More homes in Maine are vacant for at least some of the year than in any other state in the country, federal data show.
People do not regularly live in more than one-fifth of the homes across Maine, according to data from the 2020 U.S. census. The U.S. Census Bureau defines a vacant housing unit as one that is uninhabited or is inhabited by those with another primary residence.
The data reflect the clashing elements of Maine culture, from coastal and lakeside communities dominated by seasonal residences to more economically depressed rural areas that have seen homes abandoned. In coastal areas, second homes have been cited as a contributing factor in stark housing shortages.
An astounding 72 percent of Maine’s vacant housing units are used for seasonal, recreational or occasional use, a rate that is only eclipsed by nearby Vermont with a rate of 75 percent, according to 2020 American Community Survey data.
The percentage of vacant units available for rent or sale dropped from 13 percent in 2010 to 9 percent in 2020 even as total housing units grew by 17,000 in Maine, according to census and American Community Survey data.
Maine’s rate of vacant units available for sale or rent was one-third of the national average. That was especially pronounced in the state’s rental market. Just 6 percent of vacant housing units were available for rent compared with 17 percent in the rest of the country.

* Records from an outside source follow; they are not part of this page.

Learned estimates of DFT results for real and hypothetical materials (not calculations)

[ML-r²SCAN+rVV10] amorphous hafnium magnesium oxynitride (Hf0.67Mg0.33O0.668N0.668) (remark: a learned potential made the glass): Young's modulus = 152 GPa
[ML-r2SCAN] amorphous aluminum gallium oxynitride (Al0.72Ga0.28O0.83N0.447) (remark: a learned potential made the glass): static dielectric constant = 10
[ML-DD-RSH-CAM] CuZn2InS4 in No. 121, Li_Zn (remark: further charges may be stable): transition level above valence band (+1/0) = 0.6 eV
[ML-r2SCAN] AlTiTaN4 in Pmc21, (110) surface: surface energy = 1.5 J/m²
[ML-r2SCAN] HfSe in P4/mmm, (103) surface: adsorption energy of S by r2SCAN = -2.8 eV
[ML-r2SCAN] W in Pm-3n, dilute Au solute: heat of solution from its element = 1.4 eV
[ML-r²SCAN+rVV10 with HSE06 band edges] Lu2Si2O7(010) (C2/m)/BaS(100) (Fm-3m) junction: valence offset (film less substrate) = -1.9 eV
[ML-r2SCAN] WIn2O6 in No. 2: electronic permittivity = 4.9
[ML-r2SCAN] La31Y in Pm-3m: shear modulus = 15 GPa
[ML-r2SCAN] amorphous SiO2/HfO2 gate stack with 50% C–50% Yb oxide dipole layer (remark: a learned potential made the glass; this method failed a lab check; the HfO2 is largely crystalline): threshold shift = -0.29 V
[ML-HSE06, on the structure from r²SCAN+U] BiFe2CrO6 in R3: electronic permittivity = 6.3
[ML-r2SCAN] Ba122 in No. 139, Va_Fe^0, Fe-rich growth conditions: formation energy = 0.7 eV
NiRuS4 (P21/c) by ML-HSE06 → estimated band gap 1.5 eV
C8H7CdFO6 (P-1) by ML-GW (G0W0@r2SCAN) → estimated band gap 6.3 eV
DyGeTeSeS (P-1) by ML-HSE06 (remark: 4f levels left out) → estimated band gap 1.5 eV
Ca3Cd2Te5 (I-4m2) by ML-HSE06 → estimated band gap 2.3 eV
Li3Ga (Fm-3m) by ML-HSE06 → estimated band gap 0.0 eV
AlNbO4 (P2/c) by ML-G0W0 with spin-orbit coupling → estimated band gap 5.2 eV
Sr9Cu7Hg7Bi9Te27 (P1) by ML-HSE06 → estimated band gap 0.7 eV
GaSi2C2N (Cmc21) by ML-HSE06 → estimated band gap 3.9 eV
Al3PdCu8 (R3m) by ML-HSE06 → estimated band gap 0.0 eV
Si10H11N3O2V (Cc) by ML-HSE06 → estimated band gap 2.7 eV
Hf6Ti7Mn3Te2S22 (P1) by ML-HSE06 → estimated band gap 1.0 eV
Ag2U(BO3)2 (C2/m) by ML-HSE06 → estimated band gap 2.4 eV
BeAl2GeN4 (Pmn21) by ML-evGW0 → estimated band gap 6.3 eV
PIr5F (Pmmn) by ML-HSE06 → estimated band gap 0.0 eV
Na2CaTa2V2O12 (C2/m) by ML-HSE06 → estimated band gap 4.0 eV
orthorhombic trithallium lead pentabromide by ML-HSE06 → estimated band gap 3.6 eV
Estimates, from a fitted model

ML-estimated band gap E_g [electron volts]:
CuN2Hf2O0.4S1.6 | 1.6
Mg2GeS4 | 3.2
Cs2Hg3Te4 | 1.8
K4PbSe3 | 1.9
Ba2NiRuO6 | 0.79
Y0.4Lu1.6O3 | 5.6
As1.8Cu0.2O3 | 2.6
Ca3Ga2TaO9 | 4.7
# Properties predicted by machine learning for possibly hypothetical materials (not calculations)

ML-HSE06 hybrid DFT predicts that I at the Te position in MgHg2CdTe4 (I-42m, No. 121) (remark: further charges may be stable) has an E(0/1+) - E_VBM of 1.1 eV.
ML-r2SCAN meta-GGA gives non-crystalline 39.8GeO2·36.6TiO2·18.8TeO2·4.7Al2O3 (remark: a learned potential made the glass) a static k value of 13.
ML-r2SCAN meta-GGA predicts that PdSn2 (P31m, No. 157) has a ρ(300 K) of 19 micro-ohm cm.
ML-r2SCAN meta-GGA predicts that Dy3HgGaS7 (C2) has an electron effective mass m* of 0.7 mₑ.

1. trigonal YbRhNpO$_{6}$ (P$\bar{3}$1c): ML-r²SCAN density-of-states mass m$_{d}$* for holes 6 m_e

crystal, symmetry, method, estimated band gap [eV]
Ca2Lu2Ge2Te, R3m, ML-r²SCAN, 0.0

Maine’s famed summer communities saw astounding vacancy rates. Nearly two-thirds of homes in Rangeley, for example, were unoccupied for part of the year. Other areas with high vacancy rates include Mount Desert Island, the southern coast and parts of Piscataquis County.
Cities have generally low rates. A little more than one-fifth of Portland’s vacant units were available for rent or sale, 11 percent lower than the national average and far lower than the rates in Boston and New York City, according to American Community Survey data.
The rental data do not account for homes rented or sold while inhabited.
The town of Columbia in Washington County had the highest rate of vacant units used for migrant work at 8 percent of all units, while Hersey in Aroostook County had the highest rate of vacant units available for sale at 9 percent and Mexico in Oxford County had the highest rate of vacant units available for rent at 17 percent.